From: Mohler, J. <jef...@ne...> - 2001-11-02 20:04:53
|
Thanks: I'll work on digesting all this information over the coming days. When you say local_urls, are you speaking of feeding rundig/htdig a directory path to parse instead of a URL itself? -----Original Message----- From: Gilles Detillieux [mailto:gr...@sc...] Sent: Friday, November 02, 2001 11:53 AM To: jef...@ne... Cc: htd...@li... Subject: Re: [htdig] General question on database updates.. According to Mohler, Jeff: > As I understand it, the database will only reflect new content added > to a WWW site if a full rebuild is done..correct? No, you can do update digs on an existing database. You just can't use the standard rundig script for this, because it passes the -i option to htdig.

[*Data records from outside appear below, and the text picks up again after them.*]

Ho2Zn17 (R-3m): calculated and measured properties

Volume
- calculated, DFT-r2SCAN: 15.32 Å³/atom
- expt.: 16.00 Å³/atom (diffraction)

Benchmark for ThSiO4 (I41/amd)

Formation energy. Experiment gives -2144 kJ/mol, or -3.703 eV/atom (formation enthalpy, powder, 298 K, oxide melt solution calorimetry), -2117.5 kJ/mol, or -3.6577 eV/atom (formation enthalpy, thorite, 298.15 K) and -2118 kJ/mol, or -3.658 eV per atom (formation enthalpy, by oxide melt solution calorimetry). Calculations give -3.669 eV/atom with r2SCAN+rVV10, -3.523 eV/atom with PBE0, -3.459 eV/atom with DFT (PBEsol), -3.499 eV/atom with HSE06 hybrid DFT, -3.541 eV/atom with MACE-MPA-0 (machine-learned potential), -3.704 eV/atom with r2SCAN+U+rVV10, -3.733 eV/atom with LAK, -3.627 eV/atom with r2SCAN meta-GGA, -3.453 eV/atom with MS1, -3.386 eV/atom with revTPSS, -3.718 eV/atom with r2SCAN0, -3.704 eV/atom with DFT-LDA, -3.659 eV/atom with r2SCAN+D3(BJ) and -3.342 eV/atom with DFT (PBE).

Thermal expansion at 300 K. Experiment gives 2.5 10⁻⁶/K (zircon structure, 298 to 773 K). Calculations give 2.415 10⁻⁶/K with DFT (PBEsol), 2.2 10⁻⁶/K with PET-MAD, quasi-harmonic to first order (on a structure that the potential relaxed and DFT didn't), by a learned potential and 2.544 10⁻⁶/K with r2SCAN meta-GGA.

Lattice constant a. Measurements give 7.143 Å (thorite (zircon type), 298 K, X-ray diffraction) and 7.133 Å (diffraction). Calculations give 7.151 Å with r2SCAN meta-GGA.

You need to call htdig and htmerge directly, or come up with a different script for doing update digs. There's at least one in the "Contributed Works" section of the www.htdig.org web site. > Just trying to find the most efficient way to update my many-hundred > mailing list archives. > > I use mhonarc to split domo archives into html files in thier own > trees, then have htdig build databases for each dl-list (each has > thier own tree). Depending on the total overall size, and whether you use local_urls or not to speed up local indexing, a standard update dig may do the trick. Update digs will look up every URL in the database to see if the document changed since it was last indexed. This is reasonably quick, especially if you use local_urls. However, for huge mailing list archives, where the majority of files never change once archived, some users prefer to split up the job to only index the last day, week or month of data, and then use htmerge -m to merge it in to the master database. See 4.4 and 4.5 in the FAQ on the web site. -- Gilles R. Detillieux E-mail: <gr...@sc...> Spinal Cord Research Centre WWW: http://www.scrc.umanitoba.ca/~grdetil Dept. Physiology, U. of Manitoba Phone: (204)789-3766 Winnipeg, MB R3E 3J7 (Canada) Fax: (204)789-3930 |